- [Work instruction] According to the forum thread on assigning a value to a float variable in C, which tool is used for debugging when the right side of the average calculation is printed?

- [Extracted text]
#####
Assigning a value to a float variable changes the value in C - c

I am trying to calculate an average of integer numbers and assign it to a float variable. When I debug it with cgdb and print the right side of the average calculation, it gives me the right number. However, when I assign it to the (float*)payload the value changes from 401850471 to 401850464.00.
float sum= 0.0;
for (int i = 0;
i<avg_operator->data_source->column_pointer.result->num_tuples;
i++) {
sum+= ((int*)avg_operator->data_source->column_pointer.result->payload)[i];
}
((float*)avg_operator->result->payload)[0]=
sum/(float)avg_operator->data_source->column_pointer.result->num_tuples;

You cannot convert an int to a float by casting their pointers, that gives a random / undefined value. You need to dereference the float pointer, and assign the value.

that:
((float*)avg_operator->result->payload)[0]= sum/(float)avg_operator->data_source->column_pointer.result->num_tuples;
isn't casting, it's lying to the compiler. You should dereference, and no need to cast to float, as the conversion to integer is done automatically:
avg_operator->result->payload[0]= sum/(float)avg_operator->data_source->column_pointer.result->num_tuples;
(well, maybe you need to round the value instead of truncating, though)
#####
- [Material supplied]
| formula | case | functional | remark | result |
|---|---|---|---|---|
| mixed OH- and H-terminated Si(100)-(2×1), one of each on every dimer, OH all on one side of the dimer row | reaction O-H* + HfCl4 → O-HfCl3* + HCl (first ligand exchange), 1.18 nm² slab cell | RPBE//r2SCAN+rVV10 | r2SCAN+rVV10 missed its lab check on barriers | activation barrier relative to the adsorbed state 0.58 eV; saddle-point energy relative to the separated reactants 0.86 eV; energy barrier of the reverse surface reaction, from adsorbed products 0.36 eV; energetic span δE, max(E_j − E_i) with state j after state i, desorption included 0.86 eV |
| bare α-quartz SiO2(0001), closed by siloxane bridges | etch step (*O)4Si + HF(g) + HF(g) → (*O)3SiF + *OH + HF(g) (HF breaking the Si-O back bond, with a second HF as the proton's relay), periodic slab with a lateral area of 1.44 nm² | HSE06-D3(BJ)//r2SCAN+rVV10 | r2SCAN+rVV10 missed its lab check on barriers; a higher saddle may lie on the way; a lower path may exist | activation barrier relative to the adsorbed reactants 3.15 eV; relative TS energy (separated reactants = 0) 2.55 eV; backward activation energy E_a,b (adsorbed products as reference) 3.13 eV |
| Si(001)-(2×1) with all other surface sites capped by H | reaction SiH3* + H* → SiH2* + H2(g) (elimination from an adsorbed fragment; the group's H leaves with the other site's H) at the two atoms of one dimer (Ge-SiH3 and Ge-H), 2.36 nm² slab cell | HSE06-D3(BJ)//r2SCAN+rVV10 | not checked against measurements; a spin crossing wasn't calculated | forward activation energy 2.47 eV; energetic span δE, max(E_j − E_i) with state j after state i, desorption included 2.47 eV |
| β-Si3N4(0001) terminated with 6.0 NH2 and 6.0 NH groups per nm² | reaction N-BCl2* + NH3 + NH3 → N-BCl(NH2)* + NH3·HCl (co-reactant's ligand exchange; following N-H* + BCl3 → N-BCl2* + HCl; the grafted B is bonded to one NH of the surface), 1.50 nm² slab cell | HSE06-D3(BJ)//r2SCAN+rVV10 | r2SCAN+rVV10 missed its lab check on barriers | activation barrier relative to the adsorbed state 0.48 eV; saddle-point energy relative to the separated reactants -0.88 eV; energy barrier of the reverse surface reaction, from adsorbed products 0.63 eV |
| hydroxylated α-Al2O3(0001), with 15.3 bridging OH per nm² | reaction O-H* + O-SiH2I* → (O)2SiH2* + HI (later ligand exchange; following O-H* + SiH2I2 → O-SiH2I* + HI; the grafted Si is bonded to one O of the surface), 1.37 nm² cell | r2SCAN+rVV10 | this method missed its lab check on barriers; a lower path may exist; the products lie above the transition state; the saddle covers only part of the step | forward activation energy 0.67 eV |
| hydroxylated monoclinic HfO2(-111), with 2.3 terminal OH and 2.3 bridging OH per nm² | reaction O-H* + O-Hf(NEtMe)3* → (O)2Hf(NEtMe)2* + HNEtMe (later ligand exchange; following O-H* + Hf(NEtMe)4 → O-Hf(NEtMe)3* + HNEtMe; the grafted Hf is bonded to two O of the surface), 1.31 nm² cell | ωB97M-V//r2SCAN+rVV10 | r2SCAN+rVV10 missed its lab check on barriers; a higher saddle may lie on the way | forward activation energy 1.28 eV; energy barrier of the reverse surface reaction, from adsorbed products 0.55 eV; energetic span δE, max(E_j − E_i) with state j after state i, desorption included 1.75 eV |
| bare Mo(110) surface | reaction AlMe3 → AlMe2* + Me* (AlMe3 = trimethylaluminium), lateral cell area: 1.12 nm² | rev-vdW-DF2//r2SCAN+rVV10 | r2SCAN+rVV10 missed its lab check on barriers; a lower path may exist; a lower, reacted state exists | activation energy from the adsorbed state 0.06 eV |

DFT results

chalcopyrite AgAlTe₂ | r2SCAN+rVV10 | lowest zone-centre optical mode frequency 29 cm⁻¹ | frequency of the highest optical mode at the Γ point (LO–TO splitting included) 332 cm⁻¹ | mean polar phonon frequency 173 cm⁻¹
BaTi₄O₉ (space group Pmmn, No. 59) | r2SCANh | net spin moment 0.0 Bohr magnetons per atom
zircon-type ScAsO4 (space group I41/amd) | DFT (r2SCAN) (remark: without LO-TO splitting) | highest-frequency Γ mode without LO–TO splitting 912 cm⁻¹
In₂BiP (space group I4̄2d, No. 122) | r2SCAN+rVV10 | cutoff MFP giving half of the total lattice thermal conductivity at 300 K by the BTE with the r2SCAN meta-GGA 130.9 nm | Γ_4ph/Γ_total of heat-carrying phonons at 300 K (r2SCAN, BTE) 23.2 %
HgZn2Te3 (space group Cc), (101) surface | DFT (r2SCAN) | specific surface energy 0.2 J m-2
Ag₂SnTe₂Se (space group Cmc2₁, No. 36) | Boltzmann equation in r2SCAN+rVV10 | average phonon linewidth-to-frequency ratio at 300 K from the Boltzmann transport equation with r2SCAN 8.00 %
tetragonal LiBO₂ | DFT (r2SCAN) | E_f -2.6 eV atom⁻¹; vs expt.: LiBO2 (P21/c): formation enthalpy -1032.2 kJ/mol, or -2.6745 eV/atom (298.15 K)
TlLaS₂ (space group R3̄m, No. 166) | AMSET (on r2SCAN's bands) | μ_e in the photodiode 4.2 cm²/(V s) | hole drift mobility in the photodiode 29.2 cm²/(V s)
CdZn3Te4 (space group P-43m) | a calculation of effective masses (r2SCAN on HSE06's structure, without spin-orbit coupling) | electron effective mass for density of states calculations 0.11 mₑ | hole density-of-states effective mass 1.73 mₑ | average effective mass of holes 0.57 mₑ | smallest vertical gap to the next band up among states near the conduction band edge 0.99 eV | electron effective mass in the lightest direction 0.12 mₑ | largest principal value of the conduction-band effective mass tensor 0.12 mₑ
YIr₂B₂ (space group Fddd, No. 70) | DFT (r2SCAN) | density 11.28 g cm⁻³ | energy above the convex hull of competing phases -20 meV per atom | E_coh 6.99 eV atom⁻¹ | total density of states (TDOS) at E_F 0.42 per eV per atom
Zn₂Ge₃O₈ (space group P4₃32, No. 212) | evGW0 | calculated E_g 5.6 eV
Cu₆MnTaS₈ (space group F4̄3m, No. 216) | DFT (r2SCAN) | E_f -0.6 eV atom⁻¹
#####
- [Exercise output] cgdb